As Mexico has escalated its crackdown on immigration under pressure from the United States, new regulations are leaving African and Haitian immigrants at the Mexico/Guatemala with no place to go. Central American migrants who are caught up in the expanded dragnet in southern Mexico are typically repatriated quickly – Mexico has departed far more Central Americans than the United States in recent years. People from Africa and the Caribbean are not as easily repatriated. As noted in The Guardian, until recently, migrants from Africa would be issued temporary 21-day visas in order to sort out their status or leave the country. In many cases they gave people time to cross the country to seek entry to the United States. Now, these temporary visas require people to leave from the southern border – effectively denying them the ability to seek asylum in the United States.

Migrants are particularly angered by the perception that they are being coerced into applying for asylum in Mexico – where few feel safe and almost none want to stay. “Mexico is playing games with us,” said a 36-year-old engineer from Eritrea who identified himself as Mr Testahiwet. “This is the way to get to America and we want to go to America. Mexico is the wrong place to ask for asylum.”

This weekend a caravan of hundreds of people attempted to make the journey north anyway, and were halted. From ABC News:

Hundreds of migrants from Africa, the Caribbean and Central America found themselves corralled in a migrant detention facility in southern Mexico on Sunday after a futile attempt to head north as part of a caravan aiming to reach the United States.
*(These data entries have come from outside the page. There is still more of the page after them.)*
Estimates, from a fitted model

Columns: ML-estimated enthalpy of formation [eV per atom]; ML-estimated heat conductivity [W/(m K)]
Na4Mg23 is 0.02 70
Ca3TeC3 is -0.61 3.33
SiHg4Te6 is -0.17 0.58
Nd4As2S3 is -2.08 2.00
KBrO2F2 is -1.14 0.84
H2O13Zr6 is -3.41 3.25
V2Si2S is -0.70 7.6
Cs2RbNdCl6 is -2.46 0.63
K2MoO3 is -1.98 2.85
SmP3C3S13NCl [Cc] is -0.44 1.21
MoN3Na3 [Cc] is -0.47 3.98
LiSn3 is -0.22 45.6
triclinic RbSnS3 [No. 2] is -0.85 1.07
NaTe is -0.80 0.98
CrCu2 is 0.09 32.5
Rb2NaErBr6 is -2.11 0.63
CuRu2 is 0.11 51
MnCo is -0.15 56
ditungsten nitride is -0.18 28.5
LaSbS is -1.75 12.2
Te2PbO5 is -1.18 1.34
Fe8Ga41 is -0.15 10.4
orthorhombic Li2I [No. 63] is -1.01 11.1
Ba7Bi4O19 is -2.06 1.49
Approximate values from a learned model.

[ML-r2SCAN+U] K2UBr5 [Pnma]: hole mass = 29.5 m_e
According to ML-r2SCAN+rVV10 with HSE06 band edges, Ti-site Nb (NbTi) in Ba3TiS5 (I4/mcm) (remark: further charges may be stable) has a transition level above valence band (+1/0) of 1.60 eV.

At the ML-DD-RSH-CAM level, As vacancy in BeSiAs2 (I-42d) (remark: further charges may be stable) shows a transition level above valence band (+1/0) of 0.71 eV.

At the ML-r2SCAN with HSE06 band edges level, F on O's site in Zn2SnO4 (Imma) (remark: further charges may be stable) shows a transition level above valence band (+1/0) of 2.80 eV.

According to ML-r2SCAN with HSE06 band edges, a native Ti interstitial (Ti_i) in ScTiSbO6 (P2_1/c) (remark: further charges may be stable) has a transition level above valence band (+1/0) of 3.79 eV.

At the ML-HSE06 level, O-site F (FO) in potassium metatitanate (K2TiO3) (Cmcm) (remark: further charges may be stable) shows a transition level above valence band (+1/0) of 4.25 eV.

According to ML-r2SCAN+rVV10 with HSE06 band edges, a Ge-on-N antisite (GeN) in Ca2GaGeN (P2_1/m) (remark: further charges may be stable) has a transition level above valence band (+1/0) of 0.10 eV.

According to ML-r2SCAN+rVV10 with HSE06 band edges, S on Cd's site in CdS (F-43m) (remark: further charges may be stable) has a transition level above valence band (+1/0) of 0.80 eV.

According to ML-HSE06, Ge on Cd's site in Cd2GeSiP4 (I-4) (remark: further charges may be stable) has a transition level above valence band (+1/0) of 1.14 eV.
ML estimates for real and hypothetical materials (not simulated directly)

1. PbZn$_{11}$S$_{12}$ [C2]: ML-r2SCAN+rVV10 electron effective mass 0.4 m_e
2. FeGa$_3$O$_6$ [Cm]: ML-r2SCAN, without spin-orbit coupling, over all directions electron effective mass 13 m_e
3. Hg$_2$AgF$_6$ [P2$_1$/c]: ML-r²SCAN electron effective mass 12 m_e
4. La$_2$MgTi$_3$O$_{10}$ [I-4m2]: ML-r²SCAN electron effective mass 0.7 m_e
5. Hf$_2$TiN$_4$ [Pnma]: ML-r2SCAN+rVV10 electron effective mass 0.6 m_e
6. Rb3HSe [Pm-3m]: ML-r2SCAN+rVV10 electron effective mass 0.5 m_e
7. Cs$_2$AgNiOF$_5$ [I4mm]: ML-r²SCAN electron effective mass 3 m_e
8. C$_2$H$_{14}$ZnF$_8$N$_2$O$_4$V$_2$ [P-1]: ML-r2SCAN+U+rVV10 electron effective mass 25 m_e
9. Ca$_2$Mg$_2$P$_3$ [C2/m]: ML-r2SCAN+rVV10 electron effective mass 0.6 m_e
10. KGaWO$_5$ [C2/c]: ML-r²SCAN electron effective mass 1.4 m_e
11. CsLiPuCl$_6$ [P3$_1$]: ML-r2SCAN+rVV10 electron effective mass 34 m_e
12. Al$_2$GeO$_5$ [Cmc2$_1$]: ML-r²SCAN electron effective mass 0.4 m_e
13. CeTaH$_2$NO$_6$ [C2/c]: ML-r²SCAN electron effective mass 46 m_e
14. Sr$_2$In$_2$Se$_5$ [Ima2]: ML-r²SCAN electron effective mass 0.19 m_e
15. InCrO$_4$ [I4$_1$22]: ML-r2SCAN+U electron effective mass 5 m_e
16. GdAcO$_2$(OH)$_2$ [Pm]: ML-r²SCAN electron effective mass 0.5 m_e
17. Sr$_3$SbBr$_3$ [Pm-3m]: ML-r2SCAN+rVV10 electron effective mass 0.5 m_e
18. Fr4V2O7 [C2/m]: ML-r2SCAN+rVV10 electron effective mass 4 m_e
19. SrSm$_3$Th$_2$C$_2$N$_9$ [Pmm2]: ML-r²SCAN electron effective mass 0.8 m_e
20. ZnSn$_2$O$_5$ [Cmcm]: ML-r²SCAN electron effective mass 0.25 m_e
21. Sr$_2$RhSbO$_6$ [P-1]: ML-r2SCAN+rVV10 electron effective mass 1.0 m_e
22. (H$_3$O)HCrO$_4$ [P2$_1$2$_1$2$_1$]: ML-r2SCAN+rVV10 electron effective mass 11 m_e
23. CaRe2O8 [I-4]: ML-HSE06 with spin-orbit coupling where it matters, over all directions electron effective mass 2.6 m_e
24. CsSrCl3 [Pm-3m]: ML-r2SCAN+rVV10 electron effective mass 0.4 m_e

{"compound": "CaO(100)/ZnSe(100)", "method": "ML-r2SCAN+rVV10 with HSE06 band edges", "valence band step from ZnSe to CaO [eV]": -1.49}
{"compound": "ZnSe(110)/tetragonal GeO2(101)", "method": "ML-r2SCAN+rVV10 with HSE06 band edges", "valence band step from GeO2 to ZnSe [eV]": 2.29}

Ir on H-terminated diamond(110) / ML-r2SCAN / interface energy: 1.98 J/m²
In0.25Al0.625Ga0.125Sb/GaAs0.3125Sb0.6875 on InP(001) / ML-HSE06 with spin–orbit coupling (remark: this method failed a lab check) / hole barrier from the first layer into the second: 0.09 eV
GaCr(BO$_{3}$)$_{2}$ in R-3, #148 / ML-HSE06 / electronic permittivity: 3.67
titanium ruthenium silicide (Ti$_{3}$Ru$_{4}$Si) in P4/mmm, #123 / ML-PBEsol / phonon-limited resistivity at 300 K: 13.2 μΩ cm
Estimates, from a fitted model

The ML-estimated static dielectric constant ε_s of the barium strontium titanium oxide Ba0.74Sr0.26TiO3 is of order 570.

Predictions of a model fitted to DFT for possibly hypothetical materials.

tetragonal Al₃₂Ge₁₅CS₁₆ (P4̄), magnesium substituting for aluminum
functional: an ML model of the study of a defect (r2SCAN+rVV10, against HSE06's band edges, with one trapped carrier's self-interaction removed)
remark: further charges may be stable
mid-gap defect formation energy in the most favourable chemical-potential limit: 1.48 eV

triclinic Ag₆Ca₂SrAs₆O₂₁ (P1̄)
functional: ML-r2SCAN meta-GGA
B0: 66 GPa

TiAl(101)/CaZrO₃(001) interface
functional: ML-r2SCAN+rVV10
remark: this method failed a lab check
interfacial work of separation: 1.81 J/m²

In(001)/single-layer SnO junction
functional: ML-r2SCAN+rVV10 with HSE06 band edges
remark: this method failed a lab check
n-type Schottky barrier height: 1.67 eV

a-Si₀.₆Sr₀.₃₇Ta₀.₀₃O₁.₆₄₅
functional: an ML model of a learned potential
density ρ: 3.38 g/cm^3

monoclinic Cu₂Nd₄O₇ (C2/m)
functional: ML-r2SCAN+U
remark: without LO-TO splitting
maximum zone-center phonon frequency (no LO-TO splitting): 651 cm⁻¹

cubic MgSe(100) with a tetragonal Cu₂CdSiTe₄(001) overlayer
functional: ML-r2SCAN+rVV10 with HSE06 band edges
valence band offset Ev(film) − Ev(substrate): 1.05 eV

cubic CoCr₂O₄(111) with a tetragonal AlGaAs₂(100) [zincblende (110)] overlayer
functional: ML-r2SCAN+rVV10 with HSE06 band edges
valence band offset Ev(film) − Ev(substrate): 1.37 eV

Estimates from a network trained on simulations for materials that may not exist (not calculations).

1. triclinic AuZr$_7$O$_{16}$ [P1]: ML-r2SCAN meta-GGA effective hole mass 9.1 mₑ
2. orthorhombic LiGaF$_4$ [Pnma]: ML-r2SCAN meta-GGA effective hole mass 7.6 mₑ
3. tetragonal Al$_3$YPo$_6$ [P4/nnc]: ML-r²SCAN+rVV10 effective hole mass 0.46 mₑ
4. triclinic C$_6$H$_9$F$_6$NdS$_9$ [P$\bar{1}$]: ML-r²SCAN+rVV10 effective hole mass 7.6 mₑ
5. triclinic C$_8$H$_{14}$N$_4$Y [P$\bar{1}$]: ML-r²SCAN+rVV10 effective hole mass 5.7 mₑ
6. monoclinic CuB2Cl8 [P21/c]: ML-r²SCAN+rVV10 effective hole mass 11.7 mₑ
7. monoclinic Ba$_3$OTe$_2$ [C2/c]: ML-r²SCAN+rVV10 effective hole mass 1.28 mₑ
8. monoclinic ordered RbLiSnS$_3$ [C2/m]: ML-r²SCAN+rVV10 effective hole mass 1.77 mₑ
9. monoclinic KMnPO$_3$F$_3$ [P2$_1$/c]: ML-r²SCAN+U effective hole mass 6.4 mₑ
10. cubic Ca$_8$SrB$_6$N$_{12}$ [Pm$\bar{3}$m]: ML-r2SCAN meta-GGA effective hole mass 1.08 mₑ
11. tetragonal NbNi$_4$Au$_3$F$_{24}$ [P$\bar{4}$]: ML-r2SCAN meta-GGA effective hole mass 18.9 mₑ
12. monoclinic Sc$_2$PdAlO$_6$ [Cm]: ML-r²SCAN+U effective hole mass 6.4 mₑ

# Approximate values from a learned model for possibly hypothetical materials

PbZr0.25Ge0.75O3/PbHfO3 heterojunction (substrate: LSAT(001)) / an ML model of a dielectric-dependent hybrid+SOC (remark: this method failed a lab check) / conduction band offset (PbHfO3 relative to PbZr0.25Ge0.75O3) -0.01 eV
CaSn0.5Ti0.5O3/Sr0.5Pb0.5SnO3 heterojunction (substrate: PbHf0.75Ti0.25O3(001)) / an ML model of a dielectric-dependent hybrid+SOC (remark: this method failed a lab check) / conduction band offset (Sr0.5Pb0.5SnO3 relative to CaSn0.5Ti0.5O3) -0.78 eV
SrSn0.5Ti0.5O3/LaAl0.5Y0.5O3 heterojunction (substrate: SrTiO3(001)) / an ML model of a dielectric-dependent hybrid+SOC (remark: this method failed a lab check) / conduction band offset (LaAl0.5Y0.5O3 relative to SrSn0.5Ti0.5O3) 1.74 eV
SrZr0.5Sn0.5O3/BaTi0.25Ge0.75O3 heterojunction (substrate: PbSnO3(001)) / an ML model of a dielectric-dependent hybrid+SOC (remark: this method failed a lab check) / conduction band offset (BaTi0.25Ge0.75O3 relative to SrZr0.5Sn0.5O3) -3.08 eV
β-AlIn0.25Ga0.75O3/β-AlGaO3 heterojunction (substrate: β-Al0.75Ga1.25O3(−201)) / an ML model of a dielectric-dependent hybrid+SOC (remark: this method failed a lab check) / conduction band offset (β-AlGaO3 relative to β-AlIn0.25Ga0.75O3) 0.25 eV
LaAl0.25Lu0.75O3/La0.5Bi0.5ScO3 heterojunction (substrate: KTaO3(001)) / an ML model of a dielectric-dependent hybrid+SOC (remark: this method failed a lab check) / conduction band offset (La0.5Bi0.5ScO3 relative to LaAl0.25Lu0.75O3) -2.19 eV
K0.5Na0.5TaO3/KTaO3 heterojunction (substrate: K0.5Na0.5TaO3(001)) / an ML model of a dielectric-dependent hybrid+SOC (remark: this method failed a lab check) / conduction band offset (KTaO3 relative to K0.5Na0.5TaO3) -0.13 eV
Ba0.5Sr0.5TiO3/LaScO3 heterojunction (substrate: SrSnO3(001)) / an ML model of a dielectric-dependent hybrid+SOC (remark: this method failed a lab check) / conduction band offset (LaScO3 relative to Ba0.5Sr0.5TiO3) 2.63 eV
Ca0.5Pb0.5HfO3/NaTaO3 on KTaO3(001) / an ML model of a dielectric-dependent hybrid+SOC (remark: this method failed a lab check) / conduction band offset (NaTaO3 relative to Ca0.5Pb0.5HfO3) -1.37 eV
β-Al1.25In0.25Ga0.5O3/β-(Al0.125Ga0.875)2O3 heterojunction (substrate: β-Ga2O3(001)) / an ML model of a dielectric-dependent hybrid+SOC (remark: this method failed a lab check) / conduction band offset (β-Al0.25Ga1.75O3 relative to β-Al1.25In0.25Ga0.5O3) -0.46 eV
CaHfO3/Ba0.5Pb0.5HfO3 heterojunction (substrate: BaHf0.75Ge0.25O3(001)) / an ML model of a dielectric-dependent hybrid+SOC (remark: this method failed a lab check) / conduction band offset (Ba0.5Pb0.5HfO3 relative to CaHfO3) -1.38 eV
KTa0.5Sb0.5O3/Y0.5Bi0.5Sc0.25In0.75O3 on NdScO3(001) / an ML model of a dielectric-dependent hybrid+SOC (remark: this method failed a lab check) / conduction band offset (Y0.5Bi0.5Sc0.25In0.75O3 relative to KTa0.5Sb0.5O3) 0.60 eV
NaNbO3/PbTiO3 heterojunction (substrate: LSAT(001)) / an ML model of a dielectric-dependent hybrid+SOC (remark: this method failed a lab check) / conduction band offset (PbTiO3 relative to NaNbO3) 0.21 eV
Ba0.5Sr0.5Zr0.5Hf0.5O3/BiScO3 heterojunction (substrate: PbHf0.25Ti0.75O3(001)) / an ML model of a dielectric-dependent hybrid+SOC (remark: this method failed a lab check) / conduction band offset (BiScO3 relative to Ba0.5Sr0.5Zr0.5Hf0.5O3) -0.88 eV
SrSnO3/CaHfO3 heterojunction (substrate: BiInO3(001)) / an ML model of a dielectric-dependent hybrid+SOC (remark: this method failed a lab check) / conduction band offset (CaHfO3 relative to SrSnO3) 2.66 eV
β-Al1.5In0.25Ga0.25O3/β-Al0.75In0.25GaO3 on β-AlGaO3(−201) / an ML model of a dielectric-dependent hybrid+SOC (remark: this method failed a lab check) / conduction band offset (β-Al0.75In0.25GaO3 relative to β-Al1.5In0.25Ga0.25O3) -0.50 eV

# Values estimated by a neural network for materials that may not exist (not calculations)

Calculations on a (001) slab of ordered Hg0.5Cd0.5Te in #1 (from the bulk band edges) with ML-r²SCAN+rVV10 yield a valence band maximum below the vacuum level of 5.19 eV.
With ML-HSE06, we obtain for a (10-2) slab of Ca4HfSnO8 in #7 (from the bulk band edges) a valence band maximum below the vacuum level of 5.76 eV.
Calculations on a (114) slab of Na18Hf7MgGe2Se7S20 in #82 (from the bulk band edges) with ML-r2SCAN yield a valence band maximum below the vacuum level of 4.52 eV.
With ML-HSE06, we obtain for a (100) slab of Si2(CN2)N2 in #41 (from the bulk band edges) a valence band maximum below the vacuum level of 7.72 eV.
With ML-HSE06, we obtain for a (001) slab of hafnium pyroarsenate (HfAs2O7) in #14 (from the bulk band edges) a valence band maximum below the vacuum level of 9.72 eV.
Calculations on the (0001) surface of MnGeSe3 in R-3 (from the bulk band edges) with ML-HSE06 yield a valence band maximum below the vacuum level of 5.89 eV.
With ML-r2SCAN, we obtain for a (111) slab of Rb2KZn2F7 in #139 (from the bulk band edges) a valence band maximum below the vacuum level of 6.03 eV.
Calculations on the (121) surface of BaZnCl4 in Pnna (from the bulk band edges) with ML-r²SCAN+rVV10 yield a valence band maximum below the vacuum level of 7.90 eV.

compound & symmetry & functional & result \\
\hline
Mn2Ge10Se3S9 & C2/m & ML-DFT-HSE06 & electronic contribution to the dielectric constant 13.1 \\
CuInSe$_{2}$ (103) [I-42d] covered by Ba$_{3}$Nb$_{2}$O$_{8}$ (01-12) [R-3m] & - & ML-r2SCAN+rVV10 with HSE06 band edges & VBO (Ba$_{3}$Nb$_{2}$O$_{8}$ relative to CuInSe$_{2}$) -3.06 eV \\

The group set out before sunrise Saturday from the town of Tapachula, where many had been marooned for months unsuccessfully trying to get transit visas. They carried heavy backpacks, babies and parcels on their heads.

Just before dusk, after having trudged more than 20 miles north, they were surrounded by hundreds of National Guard agents and police who persuaded the exhausted migrants to board vans back to Tapachula. Children cried, and women complained angrily about waiting months for papers. It was unclear if any would be deported.

For migrants fleeing violence there are fewer and fewer places to go – and too many are trapped waiting.

Migrants from conflict-wracked African countries set their sights on the Americas after doors began to shut in Europe. A typical journey from Africa involves a flight to Brazil, which has been amenable to granting visas, followed by a long and perilous trip north. The worst patch, many African migrants say, is the trek through Panama’s Darien Gap, a dense tropical forest inhabited by venomous snakes and ruthless robbers.

Now, southern Mexico has become a frustrating waystation for thousands of Africans, most of whom would prefer to start anew in the U.S. or Canada because of language and cultural barriers in Mexico.

“These are individuals that have gone through numerous horrors both in their home countries and then on their journey,” said Meyer.

Most of the Haitians arriving at Mexico’s southern border, meanwhile, have lived in South America for several years after some nations granted them protected immigration status. Now such policies are less favorable, propelling the Haitians to seek a new home at a time when their country is mired in an intense political crisis. Haiti is the poorest country in the Western Hemisphere.

Mexico has offered refugees the possibility of obtaining work and residency permits to stay in southern Mexico, far from the U.S. border. But those asylum permits are slow-coming in an overstretched immigration system. Also, southern Mexico is the country’s poorest region, so job opportunities there are scarce.

Mexico has gone along with U.S. immigrant enforcement policy for a long time. Trump, however, has clearly upped the ante for Mexico with the predictable result that conditions for migrants at Mexico’s borders, north and south, are deteriorating rapidly. Mexico is facing two border crises – both of them the result of U.S. policies targeting people seeking asylum.